• _What is needed_:
List every different string that appears in curly braces in the email thread about migrating from /etc/shadow to LDAP, giving each one once with its braces.

In your migration script you can check the length of the password field in 
/etc/shadow, and if it's the right length prepend a '{CRYPT}' string to it. Of 
course this assumes that user authentication will be checked with a directory 
bind, not a directory search/compare.
 
 I will keep digging, thanks again Chris!
 
 Gerardo
 
 
 



migrating from (old) /etc/shadow to LDAP

2011-09-20 Thread Gerardo Herzig
Hi all. Im migrating the /etc/shadow accounts to an LDAP enviroment.

As the /etc/shadow containing server has suffered several upgrades,
there is more than one crypto mechanism applied.

Some entries are in the form $2a$10$. this is an {CRYPT} entry, and
have no problems with that.

Others (the oldest ones) doesn't seem to have a prefix at all. There are
short strings like 
bHwTgdCTnfpco
lJvWLr8sfW.Hg
and so on...

I tried with {MD5}, {SHA} + encrypted password with no luck.

Any one knows which crypto mechanism is applied here? I think they are
from an old Suse 9.1 (not the Enterprise Server Edition, the realy old
SuSE 9.1)

Thanks!

Gerardo



Re: migrating from (old) /etc/shadow to LDAP

2011-09-20 Thread Christopher Wood
On Tue, Sep 20, 2011 at 05:57:29PM -0300, Gerardo Herzig wrote:
 Hi all. Im migrating the /etc/shadow accounts to an LDAP enviroment.
 
 As the /etc/shadow containing server has suffered several upgrades,
 there is more than one crypto mechanism applied.
 
 Some entries are in the form $2a$10$. this is an {CRYPT} entry, and
 have no problems with that.
 
 Others (the oldest ones) doesn't seem to have a prefix at all. There are
 short strings like 
 bHwTgdCTnfpco
 lJvWLr8sfW.Hg
 and so on...
 
 I tried with {MD5}, {SHA} + encrypted password with no luck.
 
 Any one knows which crypto mechanism is applied here? I think they are
 from an old Suse 9.1 (not the Enterprise Server Edition, the realy old
 SuSE 9.1)

They look like plain crypts, of the original {CRYPT} kind.

• _Information_:
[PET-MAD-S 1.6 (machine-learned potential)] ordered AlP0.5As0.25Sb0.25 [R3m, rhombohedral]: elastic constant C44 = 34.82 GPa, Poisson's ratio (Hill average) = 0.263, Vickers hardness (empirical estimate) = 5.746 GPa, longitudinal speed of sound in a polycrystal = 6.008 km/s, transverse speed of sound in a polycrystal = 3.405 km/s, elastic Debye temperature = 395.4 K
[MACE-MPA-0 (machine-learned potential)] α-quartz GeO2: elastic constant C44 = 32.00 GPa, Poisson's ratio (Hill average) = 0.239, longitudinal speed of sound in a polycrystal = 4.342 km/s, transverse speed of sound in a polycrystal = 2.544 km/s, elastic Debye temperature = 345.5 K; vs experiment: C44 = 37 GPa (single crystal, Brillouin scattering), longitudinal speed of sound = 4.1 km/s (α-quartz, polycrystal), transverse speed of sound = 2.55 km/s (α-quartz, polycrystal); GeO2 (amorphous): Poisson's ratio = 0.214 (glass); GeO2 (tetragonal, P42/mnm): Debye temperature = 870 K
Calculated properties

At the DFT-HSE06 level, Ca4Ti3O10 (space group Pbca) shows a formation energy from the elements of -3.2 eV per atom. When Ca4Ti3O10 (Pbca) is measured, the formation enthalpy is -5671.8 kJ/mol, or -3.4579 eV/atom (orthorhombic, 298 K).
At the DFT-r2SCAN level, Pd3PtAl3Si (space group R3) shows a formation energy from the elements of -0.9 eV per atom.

• _Answer_:
{CRYPT}, {MD5}, {SHA}